Opinion: We are citizens, not consumers.
SALT LAKE CITY — I’ve been pondering something these last days since the election. Election day feels profoundly important to me, as I imagine it does to many of you, although I get as frustrated as anyone with the suffocating attack ads. In fact, those ads are part of what I’ve been thinking about. The ads, the fundraising calls, the stories, the op-eds, the endless social media posts – they all make me feel like politics has become a product I consume.
The candidate becomes the product. “Buy these cars or this furniture” becomes “Vote for my candidate and not that other bad, un-American, terrible, horrible person on the ballot.” We have become consumers of our democracy rather than citizens engaged in its very heart and function. (I am certainly not the first person to have this thought. See Citizens by Jon Alexander.)
Because we act like consumers, we stand at a distance, judgmental and opinionated, but never about our own role. We only judge the performance of the candidates, as if their role were the only one crucial to a healthy functioning of our democratic republic.
Perhaps part of why we have had decades of gridlock in Congress, why meaningful immigration reform is like a third rail, why politicians have gone so far to their corners that they need to scream, constantly, for us to hear – is because we have abdicated our role as citizens.

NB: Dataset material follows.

formula & symmetry & system & method & remark & result & lab value \\
\hline
Fr$_{2}$NaGaClF$_{5}$ & I4mm & - & N12 & - & average high-frequency dielectric constant 2.395; n$_{avg}$ (long-wavelength limit, mean over directions) 1.548; birefringence Δn (n$_{e}$ − n$_{o}$) -0.012 & - \\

We are not citizens only on election day.
We are citizens when we do not allow injustice to stand without taking some kind of action. We are citizens when we share our opinions, AND ALSO when we show interest and curiosity about other people’s opinions. We are citizens when we care about the welfare of our communities, of the environment, of the children, the poor and the immigrant. We are citizens when we look at the government as part of us and not as our enemy. As Thomas Jefferson described it, “The government you elect is the government you deserve.”

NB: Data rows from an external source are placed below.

Computed values

Q: What does r2SCAN with semicore states give for a Zn atom (bonded to 4 O at 1.88 to 2.20 Å) in a-GaZnO (Ga:Zn = 2:1) (defect-free, quenched sample 2) (remark: such values missed their lab check; a learned potential made the glass)?
A: The quadrupole coupling C_Q of ⁶⁷Zn is 26.2 MHz.

Q: What does r2SCAN+rVV10 give for wurtzite AlN co-doped with Ca (16.7% of cation sites) and Hf (16.7% of cation sites) ((0001) film at +1% biaxial strain, one quasi-random Al32Ca8Hf8N48 cell) (remark: this method missed its lab check)?
A: The optical permittivity perpendicular to c is 4.96 and the optical permittivity along c is 5.14.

Simulation summary

Co2 Cu1 Ta3 (P4/mmm) by GGA-PBEsol -> B_0 224 GPa
Si3 Sn1 (P-4m2) by GGA-PBEsol -> B_0 76 GPa
Zr3Ga3Al2 (Pmmm) by PET-OMAD-S (machine-learned potential) -> B_0 97 GPa
Ru5Co7 (P3m1) by PET-OMat-S (machine-learned potential) -> B_0 217 GPa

By that definition, we are not very deserving right now. We continue to elect, over and over, leaders who put their own power and desires ahead of the nation’s, ahead of our own. And why do you suppose that is? Because WE put our own desires ahead of the nation’s. What other kind of people would we elect but people who mirror our own values? Me first. Everybody else second.
I hear President Kennedy’s call from the distance, as if through a fog, “Ask not what your country can do for you. Ask what you can do for your country.” With the exception of those in the military and other more pure forms of service, when was the last time you asked what you can do for your country? I hear endless complaints about what the country is not doing for us, or at least what half of the country is doing wrong, but I never, NEVER, hear people asking what they can do to better our republic.
I believe we need to stop focusing on consumerism and begin focusing on citizenship if we want our government to change, if we want our country to change, to become, once again, a nation that is a beacon of light. We must, as Gandhi said, be the change we want to see in the world . . . and in the United States.